D Magazine of Dallas told the Texas Supreme Court on Tuesday to dump a defamation suit over an article that called a woman a "welfare queen" because a lower court improperly used Wikipedia to define the phrase.

The news and lifestyle magazine had asked in October 2015 for review of a lower appellate court's August 2015 decision to allow the suit by Janay Bender Rosenthal to go forward. The magazine contends the court misconstrued the gist of its March 2013 article about Rosenthal and her use of the state's Supplemental Nutrition Assistance Program while living with her daughter and fiance in a home he owned in the affluent University Park area of Dallas.

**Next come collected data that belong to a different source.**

Computed values

We ran HSE on Ga4AlN4P [Cm] and found that its energy of mixing from Al5N4P and Ga5N4P in the Imm2 structure is -20.34 meV/atom.
When Zn2GeTe4 [I-42m] (-1.5% [100] uniaxial strain) is calculated with HSE, the lattice constant c is 11.64 Å, the density is 5.440 g/cm³, the mean distance to the nearest neighbour is 2.618 Å, the shortest distance from Zn to its first shell of neighbours is 2.660 Å, the longest distance from Zn to its first shell of neighbours is 2.661 Å and the mean transverse strain is 0.423 %.
We ran r²SCAN on ordered Hf0.5Zr0.5SiO4 [I-4] (biaxial ε_∥ = -2.4%, (001) plane) and found that its energy relative to the unstrained cell is 18.88 meV/atom and its mean in-plane stress, positive in tension is -13.14 GPa.
When Hf2LaNaO6 [R3] is calculated with HSE (remark: without LO-TO splitting), the highest zone-center phonon frequency is 816 cm⁻¹.
We ran HSE on Sn2NiRhCa [I-4m2] and found that its lowest optical phonon at the zone centre (negative if imaginary) is 60.31 cm⁻¹.
When InAl2Y6Zn3 [Immm] is calculated with HSE12s, the volume is 23.9 Å³ per atom.
When GaSb3SeTe5 [Pm] is calculated with DFT-LDA, the volume is 29.3 Å³ per atom.
We ran AM05 on ordered NaMg0.5Zn0.5Sb0.75As0.25 [Fmm2] and found that its formation energy is -0.27 eV per atom.
We ran optB86b-vdW on Y4P3Se [I4/mmm] and found that its formation energy is -1.83 eV per atom.
When Co2GdSi2 [I4/mmm] is calculated with r²SCAN, the net magnetic moment is 0.00 μB per atom.
When ordered AuIn0.5Ga0.5O2 [Pnnm] is calculated with PET-MAD-S 1.6+D3(BJ) (machine-learned potential), the volume is 13.2 Å³ per atom.
When InCu6Sb [P-6m2] is calculated with GGA-PBEsol, the bulk modulus is 124 GPa.
We ran r²SCAN on ordered Ge1.5Si1.5C [Pmm2] (at 1.5 gigapascals) and found that its lattice constant a is 3.508 Å, its lattice constant b is 3.547 Å, its lattice constant c is 10.06 Å, its density is 4.326 g/cm³, its mean distance to the nearest neighbour is 2.127 Å and its shortest distance from Si to its first shell of neighbours is 2.012 Å.
We ran GGA-PBEsol on CuPt2Ti [I4/mmm] (remark: without LO-TO splitting) and found that its highest zone-center phonon frequency is 242 cm⁻¹.
We ran SevenNet-l3i5 (machine-learned potential) on InPd3Au2 [P-6m2] and found that its bulk modulus is 122 GPa.
When ordered CdBeS1.5Se0.5 [Pmm2] is calculated with GGA-PBEsol, the lowest optical phonon at the zone centre (negative if imaginary) is 49.04 cm⁻¹, the mean electronic relative permittivity is 6.249 and the long-wavelength refractive index (mean over directions) is 2.500.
According to DFT (r2SCAN), a neutral vacant hafnium site (Vac_Hf) (site 3 of 3) in Hf5N6Ti [P2/m, no. 10] (24-atom cell) has an electronic DOS in a window of about ±0.4 eV centered on the Fermi energy of 0.289 states/eV per atom.
At the DFT (r2SCAN) level, La2Rh3Ge [R-3m] shows a cell length a of 5.726 angstrom and a cell length c of 12.02 angstrom.
According to BEEF-vdW, a neutral vacant palladium site (Vac_Pd) in Co3Pd [P4/mmm, no. 123] (32-atom cell, Co-rich) (remark: doubtful: it includes the strain energy of another functional's geometry) has a formation enthalpy of 1.43 eV.
At the LAK level, a neutral gallium-on-indium antisite defect (Ga_In) (site 2 of 3) in Al2GaIn3P6 [Pm, no. 6] (24-atom cell, from the pure elements) (remark: doubtful: it includes the strain energy of another functional's geometry) shows a formation enthalpy of -0.37 eV.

With DFT-r2SCAN, we obtain for GaAu5Cu6 (space group #65) a G of 32.8 GPa, a Young modulus of 91.8 GPa, a lateral contraction ratio ν of 0.40, a calculated density of 13.9 g/cm³, a bulk modulus under hydrostatic loading of 152 GPa and a universal anisotropy factor AU of 1.8. Calculations on Pd3Zr3Sb4 (space group #220) with DFT-r2SCAN yield a G of 48.8 GPa, a Young modulus of 129 GPa, a lateral contraction ratio ν of 0.32, a calculated density of 8.58 g/cm³, a bulk modulus under hydrostatic loading of 123 GPa and a universal anisotropy factor AU of 0.01. Calculations on C4H4CuN3O3 (space group #62) with r²SCAN+rVV10 yield a G of 12.8 GPa, a Young modulus of 32.7 GPa, a lateral contraction ratio ν of 0.28, a calculated density of 2.27 g/cm³, a bulk modulus under hydrostatic loading of 16.0 GPa and a universal anisotropy factor AU of 8.9. With DFT-r2SCAN, we obtain for V2CaK2O7 (space group #2) a G of 22.8 GPa, a Young modulus of 55.9 GPa, a lateral contraction ratio ν of 0.23, a calculated density of 2.87 g/cm³, a bulk modulus under hydrostatic loading of 31.5 GPa and a universal anisotropy factor AU of 1.2. Calculations on Zn2La3Sr (space group #123) with DFT-r2SCAN yield a G of 17.0 GPa, a Young modulus of 42.8 GPa, a lateral contraction ratio ν of 0.26, a calculated density of 5.30 g/cm³, a bulk modulus under hydrostatic loading of 29.0 GPa and a universal anisotropy factor AU of 0.34. Calculations on In8Ni4Y (space group #139) with DFT-r2SCAN yield a G of 43.7 GPa, a Young modulus of 114 GPa, a lateral contraction ratio ν of 0.31, a calculated density of 8.57 g/cm³, a bulk modulus under hydrostatic loading of 98.2 GPa and a universal anisotropy factor AU of 0.13. With DFT-r2SCAN, we obtain for GaZnCa6 (space group #139) a G of 17.8 GPa, a Young modulus of 43.2 GPa, a lateral contraction ratio ν of 0.21, a calculated density of 2.35 g/cm³, a bulk modulus under hydrostatic loading of 24.8 GPa and a universal anisotropy factor AU of 0.36. With DFT-r2SCAN, we obtain for PtSm2BaO5 (space group #127) a G of 62.2 GPa, a Young modulus of 163 GPa, a lateral contraction ratio ν of 0.31, a calculated density of 8.97 g/cm³, a bulk modulus under hydrostatic loading of 143 GPa and a universal anisotropy factor AU of 0.26.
Compound  Space group  Case  Method  Remark  Result  experimental value
PbSSeSn  #38  -3% uniaxial strain along [100]  HSE06@PBE  -  calculated smallest direct gap 1.045 eV  -
CN₂Ti₃  #12  -  DFT (PBEsol)  -  formation energy -1.64 eV/atom  -
S₄SnZr  -  isolated sheet  DFT (PBE)  without LO-TO splitting  highest zone-center phonon 336 cm-1  -
HfPd₂Si₄Ta  #6  -1% biaxial strain in the (100) plane  TPSS  -  calculated band gap 0.00 eV  -
InLi₅N₂Te  #123  -  DFT (LDA)  -  volume 15.6 Å³/atom  -
α-OSn  -  -1.2% biaxial strain in the (001) plane  PBE+D3(BJ)  -  volume 17.2 Å³/atom  unstrained OSn (P4/nmm): volume 17.46 Å³/atom (diffraction)
Cd7ZnSe8  P3m1  +3.6% shear strain between [11-20] and [0001]  DFT (r2SCAN)  -  mean distance to the nearest neighbour 2.615 Å; shortest distance from Zn to its first shell of neighbours 2.457 Å; longest distance from Zn to its first shell of neighbours 2.580 Å  -
PbTiSb2  R3m  -  DFT (PBE)  -  formation energy 0.13 eV/atom  -
GaSe  -  sheet, -0.5% uniaxial strain along a shortest lattice vector  PW91  -  energy relative to the unstrained cell 0.222 meV/atom; uniaxial stress, positive in tension -0.338 N/m  -
In₃N₄Sc  #156  -  DFT (r2SCAN)  without LO-TO splitting  highest zone-center phonon 626 cm-1  -
Mo₃N₂Ta  #12  -  DFT (PBEsol)  doubtful: it includes the strain energy of another functional's geometry  formation energy -0.58 eV/atom  -
PbSnCO  P3m1  -  MACE-MPA-0 (machine-learned potential)  doubtful: it includes the strain energy of another functional's geometry  formation energy 0.02 eV/atom  -
TaNbN2  Pm  -1% uniaxial strain along [100]  rev-vdW-DF2  -  density of states within about 0.4 eV of the Fermi level 0.138 states/eV per atom  -
Ca₂O₆SnTi  #25  -  SevenNet-l3i5 (machine-learned potential)  -  lowest optical phonon at the zone centre (negative if imaginary) 43.60 cm⁻¹  -
GaP  #166  +2.4% biaxial strain in the (0001) plane  DFT (PBEsol)  -  energy relative to the unstrained cell 12.55 meV/atom; mean in-plane stress, positive in tension 4.071 GPa  -
SiSn  #160  -1% biaxial strain in the (0001) plane  GFN1-xTB (tight binding)  -  volume 26.8 Å³/atom  -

| crystal | symmetry | system | measured | functional | result |
|---|---|---|---|---|---|
| ScSnGeSbSe₅ | P3m1 | +2% (0001) biaxial strain | - | optB88-vdW | calculated band gap 0.63 eV |
| ZrTe2I2 | - | sheet | - | DFT (r2SCAN) | mean electron mass 1.31 m_e |
| HfWN₂ | P6̄m2 | +2.25% [0001]/[112̄0] shear strain | - | MACE-MPA-0 (machine-learned potential) | energy relative to the unstrained cell 1.393 meV/atom; shear stress 1.835 GPa |
| wurtzite MgO | P63mc | +0.8% uniaxial strain along [0001] | - | DFT-PBEsol | lowest optical phonon at the zone centre (negative if imaginary) 186.5 cm⁻¹ |
| ScAgCl₄ | P2/m | - | - | PET-OMat-S+D3(BJ) (machine-learned potential) | bulk modulus 15 GPa |
| Ta | Im3̄m | +0.5% (001) biaxial strain | - | PET-OMAD-S (machine-learned potential) | energy relative to the unstrained cell 0.306 meV/atom; mean in-plane stress, positive in tension 0.546 GPa |
| rock-salt TiC | Fm-3m | - | bulk modulus 242 GPa (cubic, polycrystal, 293 K) | GFN1-xTB (tight binding) | bulk modulus 273 GPa |
| NaCuZnTe2 | P-4m2 | - | - | DFT-PBEsol | bulk modulus 46 GPa |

| Crystal | Space group | System | Functional | Remark | Result |
|---|---|---|---|---|---|
| rhombohedral NaLaIn2I6 | R3 | - | DFT (PBEsol) | - | formation enthalpy -1.18 eV atom⁻¹ |
| HfTi3V8N4 | I4mm | - | PET-OMat-S (machine-learned potential) | - | atomic volume 12.1 Å³ per atom |
| orthorhombic Cu2InBSe4 | Ama2 | - | PET-OMat-S (machine-learned potential) | - | bulk modulus B_0 63 GPa |
| WTa2Al8 | C2/m | -1% uniaxial strain along [001] | DFT (r2SCAN) | - | atomic volume 15.4 Å³ per atom |
| tetragonal Ag6TaNbS8 | P-4m2 | - | hybrid DFT (HSE06) | - | computed bandgap energy 2.69 eV |
| orthorhombic CuAgC4N6 | Amm2 | under biaxial strain of +2% in the (001) plane, other dimensions fixed | DFT (r2SCAN) | doubtful | m_h* (harmonic average over directions) 4.671 m_0 |
| orthorhombic RbNa2Bi | Cmcm | - | DFT (PBEsol) | - | ρ_calc 3.526 g/cm^3; average nearest-neighbor distance ⟨d_NN⟩ 3.326 angstrom; lattice parameter a 5.404 angstrom; b 13.13 angstrom; cell length c 9.036 angstrom; minimum nearest-neighbour distance for Bi 3.206 angstrom |
| monoclinic C2H12B2N2 | P21/c | - | hybrid DFT (HSE06) | - | computed bandgap energy 7.61 eV |
| monoclinic V3Co7 | C2/m | biaxially strained by -0.5% in the (100) plane | DFT (r2SCAN) | - | average DOS within approximately ±0.2 eV of the Fermi level 0.864 states/eV per atom; strain energy E_s 0.844 meV atom⁻¹; mean in-plane stress (negative in compression) -2.525 GPa |
| tetragonal Al7NP6 | I-4m2 | - | DFT (r2SCAN) | - | formation enthalpy -0.76 eV atom⁻¹ |
| hexagonal LuAgSi | P-62m | applied [1-100]–[11-20] shear of +2.25% | DFT (r2SCAN) | - | average nearest-neighbor distance ⟨d_NN⟩ 2.714 angstrom; distance from silver to the closest atom in its first coordination shell 2.608 angstrom; d_max from Ag to its first coordination shell 3.280 angstrom |
| tetragonal V4Ta5 | I4/mmm | - | GAM | doubtful: it includes the strain energy of another functional's geometry | formation enthalpy 0.04 eV atom⁻¹ |
| Cu2GaAlS4 | P1 | - | WC | doubtful: it includes the strain energy of another functional's geometry | energy relative to the ordered I-42m structure 40.01 meV atom⁻¹ |
| TiAl7 | Fm-3m | +2% biaxial strain in the (001) plane | DFT (LDA) | - | average DOS within approximately ±0.2 eV of the Fermi level 0.657 states/eV per atom; strain energy E_s 5.844 meV atom⁻¹; mean in-plane stress (negative in compression) 2.927 GPa |
| BaSbAs | P21/m | -0.5% uniaxial strain along [001] | DFT (PBEsol) | - | atomic volume 31.1 Å³ per atom |
| Cd2ZnS2Se | P3m1 | at 3 GPa | GW (G₀W₀@LDA) | - | computed bandgap energy 1.19 eV |
| monoclinic ordered Si2.5Sn1.5C | Cm | - | DFT (r2SCAN) | - | atomic volume 18.8 Å³ per atom |
| CaTeF6 | C2/m | - | MS1 | doubtful: it includes the strain energy of another functional's geometry | formation enthalpy -2.72 eV atom⁻¹ |
| triclinic Ge8H24N6NiO4 | P-1 | - | rVV10 | - | bulk modulus B_0 11 GPa |
| triclinic ordered Zr0.5Ti1.5B | P-1 | - | DFT (r2SCAN) | - | ρ_calc 5.079 g/cm^3; average nearest-neighbor distance ⟨d_NN⟩ 2.189 angstrom; lattice parameter a 5.527 angstrom; b 5.527 angstrom; cell length c 6.225 angstrom |
| D019 WCo3 | P63/mmc | +1.2% biaxial strain in the (0001) plane | DFT (r2SCAN) | - | average DOS within approximately ±0.2 eV of the Fermi level 0.597 states/eV per atom; spin polarization near the Fermi level 21.22 %; maximum local spin moment 0.737 μ_B |
| monoclinic HfPoSe4 | P2/m | - | hybrid DFT (HSE06) | - | computed bandgap energy 1.70 eV |
| Cd2Zn4S5Te | P3 | - | GW (G₀W₀@HSE06) | - | computed minimum direct band gap 3.073 eV |
| TiTcPtAl | F-43m | - | MS2 | - | m_h* (harmonic average over directions) 0.190 m_0 |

Rosenthal said the story by an anonymous writer suggested she had committed welfare fraud and the appeals court's majority agreed. However, D Magazine argued the court used a flawed approach by relying on sources outside the record — like Wikipedia for the definition of “welfare queen” — instead of determining what meaning an ordinary reader would attach to the piece. The magazine said the court misconstrued the article's gist to include an allegation that was not made...

Lawyer Jason Bloom, arguing on behalf of D Magazine, told the Texas Supreme Court in oral arguments Tuesday that when the court left the evidence on the record and consulted Wikipedia to define the term “welfare queen,” it made an error in violation of the state free speech law, the Texas Citizens Participation Act. Not only had the appellate court inaccurately defined the term, but it went “way out of bounds” to do so, he argued.

“The court must look at the article and determine that [definition] based on the article as a whole,” he argued. “And had the court done so, it would have seen that 'welfare queen' had no connotation of fraud ... The problem, when you start looking at dictionary definitions, is you're not really doing what the ordinary reader would do."

Bloom told the court that Wikipedia is not a resource that should be “relied upon in any sort of judicial decision making,” arguing that it's susceptible to “opportunistic editing” by anyone who chooses to do so.

“I think Google, and Wikipedia and Siri are fine for resolving disputes among friends at the dinner table,” he told the court. “But they are terrible resources for resolving judicial disputes.”